Still a lot of angry rhetoric, and mischaracterizations. Your question isn't a question. It's an assertion. Calling it an question is a lie. I however am not lieing, I'm drawing conclusions from what I know, and what I've learned. I'm more than happy to explain my reasoning.

The Chinese government does not seemed to have loosened their restrictions controlling the media.

The Chinese government is trying to extent that control into new areas that are replacing the old media.

However, at the same time they are making an incredible effort to drag their economy into the 21st century.

In order to do that China has had to loosen the control on people and allow them to be trained and educated. I taught engineering labs while I was in grad school. We had a lot of Chinese students. Most stuck together because their english wasn't very good, but they we still exposed to other cultures. The learned that the way their government silences dissent doesn't happen everywhere. They are getting exposed to more information so they can make informed decisions for themselves.

My brother in law works for a company that has fallen into the trap of manufacturing products in China. The built a manufacturing facility there and took advantage of relatively inexpensive labor, and very good tax incentives offered by the Chinese government.

Part of the agreement they made was with the Chinese government is to not only manufacture products there, but that a significant portion of the design must be done in China as well. Now that company is having to train Chinese people to learn how to design those products. This is VERY bad news for us. However, it does expose the Chinese people to other people who haven't grown up in a land of thought control, or at least not as rigid of one de pending on your view on though control in the US.

A hobby of mine is Caving. I know a group of people who recently organized an expedition to China to explore caves there. They didn't spend a lot of time going around and seeing what the government want foreign tourist to see. They went to remote areas end explored caves and interacted with people.

They weren't going there to try and make any kind of political message, but by going there an interacting with the people there the do so to some extent anyway.

I play on-line games. I interact with Chinese people pretty regularly there.

→ What needs to be done
Decide whether each statement agrees with the passage about China, replying yes or no and quoting exactly the words that settle it: (a) the writer taught engineering labs during grad school; (b) the company employing the writer's brother in law may have all of its design done outside China under its agreement; (c) the writer interacts with Chinese people fairly regularly through on-line games.

→ Given material
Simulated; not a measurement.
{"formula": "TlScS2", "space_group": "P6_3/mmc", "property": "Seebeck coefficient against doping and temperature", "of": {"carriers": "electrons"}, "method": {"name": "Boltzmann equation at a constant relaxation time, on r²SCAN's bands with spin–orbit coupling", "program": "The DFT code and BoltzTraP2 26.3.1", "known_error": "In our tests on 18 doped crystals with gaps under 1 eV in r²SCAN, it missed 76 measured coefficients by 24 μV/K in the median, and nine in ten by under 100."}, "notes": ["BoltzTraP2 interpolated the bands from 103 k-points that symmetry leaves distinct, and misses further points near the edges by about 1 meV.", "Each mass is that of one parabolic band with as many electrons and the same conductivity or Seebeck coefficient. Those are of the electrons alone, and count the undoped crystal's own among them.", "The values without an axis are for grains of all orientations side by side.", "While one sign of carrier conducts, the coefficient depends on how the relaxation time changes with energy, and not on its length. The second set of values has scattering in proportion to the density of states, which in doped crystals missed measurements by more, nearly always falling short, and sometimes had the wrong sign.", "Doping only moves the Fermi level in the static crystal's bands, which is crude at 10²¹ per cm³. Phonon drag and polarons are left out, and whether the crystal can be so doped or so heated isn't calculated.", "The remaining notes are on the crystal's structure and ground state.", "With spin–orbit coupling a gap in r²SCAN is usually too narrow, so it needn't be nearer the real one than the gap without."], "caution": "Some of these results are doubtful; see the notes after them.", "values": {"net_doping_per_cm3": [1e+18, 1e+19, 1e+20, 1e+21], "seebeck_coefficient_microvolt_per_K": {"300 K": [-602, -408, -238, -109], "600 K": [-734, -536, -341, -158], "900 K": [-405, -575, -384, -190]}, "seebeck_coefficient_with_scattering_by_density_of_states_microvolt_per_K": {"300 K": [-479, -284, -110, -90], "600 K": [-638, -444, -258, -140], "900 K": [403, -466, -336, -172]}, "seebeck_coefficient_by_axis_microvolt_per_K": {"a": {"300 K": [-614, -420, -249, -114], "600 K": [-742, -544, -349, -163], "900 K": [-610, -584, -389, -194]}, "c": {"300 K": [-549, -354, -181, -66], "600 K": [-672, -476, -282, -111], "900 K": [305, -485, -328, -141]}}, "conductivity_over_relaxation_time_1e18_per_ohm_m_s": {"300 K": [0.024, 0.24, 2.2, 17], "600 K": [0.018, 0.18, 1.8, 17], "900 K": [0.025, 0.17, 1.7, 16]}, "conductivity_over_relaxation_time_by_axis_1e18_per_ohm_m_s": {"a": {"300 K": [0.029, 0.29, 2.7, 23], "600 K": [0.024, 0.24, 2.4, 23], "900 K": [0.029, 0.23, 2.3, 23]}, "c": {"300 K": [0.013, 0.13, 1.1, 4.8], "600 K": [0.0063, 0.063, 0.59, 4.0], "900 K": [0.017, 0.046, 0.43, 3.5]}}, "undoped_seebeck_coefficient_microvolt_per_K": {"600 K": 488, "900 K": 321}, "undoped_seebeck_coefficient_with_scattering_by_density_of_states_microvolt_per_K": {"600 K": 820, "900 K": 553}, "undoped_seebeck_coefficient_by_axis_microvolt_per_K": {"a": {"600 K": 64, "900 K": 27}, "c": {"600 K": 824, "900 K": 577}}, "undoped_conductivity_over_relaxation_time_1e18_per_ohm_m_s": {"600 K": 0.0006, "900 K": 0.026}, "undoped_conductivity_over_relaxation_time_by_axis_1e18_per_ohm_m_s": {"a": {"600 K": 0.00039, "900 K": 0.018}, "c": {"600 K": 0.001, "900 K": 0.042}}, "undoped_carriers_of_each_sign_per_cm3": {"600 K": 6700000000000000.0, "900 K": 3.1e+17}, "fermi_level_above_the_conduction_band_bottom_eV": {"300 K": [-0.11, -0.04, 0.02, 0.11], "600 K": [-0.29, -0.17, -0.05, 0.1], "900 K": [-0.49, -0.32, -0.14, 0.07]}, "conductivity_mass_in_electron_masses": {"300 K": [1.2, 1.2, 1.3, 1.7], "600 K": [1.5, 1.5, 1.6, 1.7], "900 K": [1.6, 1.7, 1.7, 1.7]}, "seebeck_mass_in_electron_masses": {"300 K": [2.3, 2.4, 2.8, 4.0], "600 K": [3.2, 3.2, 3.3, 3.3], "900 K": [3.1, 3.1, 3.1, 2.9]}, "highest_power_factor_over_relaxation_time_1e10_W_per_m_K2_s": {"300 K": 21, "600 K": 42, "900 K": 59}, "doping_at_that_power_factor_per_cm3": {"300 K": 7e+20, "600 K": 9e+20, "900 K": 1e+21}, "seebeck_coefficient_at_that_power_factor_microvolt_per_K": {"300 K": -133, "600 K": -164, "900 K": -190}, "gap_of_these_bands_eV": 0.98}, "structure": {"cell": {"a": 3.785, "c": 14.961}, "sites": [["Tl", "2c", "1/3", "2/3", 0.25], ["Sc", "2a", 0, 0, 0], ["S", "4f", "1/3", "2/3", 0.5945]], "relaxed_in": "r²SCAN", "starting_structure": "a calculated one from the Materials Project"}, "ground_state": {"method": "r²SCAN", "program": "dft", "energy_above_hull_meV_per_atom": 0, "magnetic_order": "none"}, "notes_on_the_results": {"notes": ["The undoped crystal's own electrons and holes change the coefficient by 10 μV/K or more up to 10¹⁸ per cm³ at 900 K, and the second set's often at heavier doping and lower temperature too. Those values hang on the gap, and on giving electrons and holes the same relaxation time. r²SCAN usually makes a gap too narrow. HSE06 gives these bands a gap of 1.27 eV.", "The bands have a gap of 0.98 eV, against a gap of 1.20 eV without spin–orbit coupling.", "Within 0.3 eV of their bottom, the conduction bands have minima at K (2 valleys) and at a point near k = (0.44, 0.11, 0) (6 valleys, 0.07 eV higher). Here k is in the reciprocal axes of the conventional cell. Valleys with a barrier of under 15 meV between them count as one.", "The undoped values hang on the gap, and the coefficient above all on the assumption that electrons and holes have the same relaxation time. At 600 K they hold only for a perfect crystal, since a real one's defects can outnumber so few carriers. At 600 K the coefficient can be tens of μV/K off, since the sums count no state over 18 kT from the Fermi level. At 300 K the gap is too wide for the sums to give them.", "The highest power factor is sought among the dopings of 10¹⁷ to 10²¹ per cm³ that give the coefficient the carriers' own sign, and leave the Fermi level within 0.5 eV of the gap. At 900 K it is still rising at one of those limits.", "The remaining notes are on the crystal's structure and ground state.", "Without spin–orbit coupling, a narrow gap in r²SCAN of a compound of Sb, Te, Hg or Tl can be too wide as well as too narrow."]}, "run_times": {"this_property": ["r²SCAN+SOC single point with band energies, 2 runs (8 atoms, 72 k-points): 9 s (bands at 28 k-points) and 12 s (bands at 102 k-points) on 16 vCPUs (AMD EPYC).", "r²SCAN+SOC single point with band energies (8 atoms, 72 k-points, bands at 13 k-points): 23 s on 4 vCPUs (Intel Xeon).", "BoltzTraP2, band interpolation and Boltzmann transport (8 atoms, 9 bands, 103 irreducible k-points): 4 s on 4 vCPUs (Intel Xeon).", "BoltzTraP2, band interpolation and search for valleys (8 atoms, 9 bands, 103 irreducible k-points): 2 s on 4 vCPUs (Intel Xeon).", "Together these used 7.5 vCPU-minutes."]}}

→ Solution for this problem
(a) Yes: "I taught engineering labs while I was in grad school."
(b) No: "a significant portion of the design must be done in China as well"
(c) Yes: "I play on-line games. I interact with Chinese people pretty regularly there."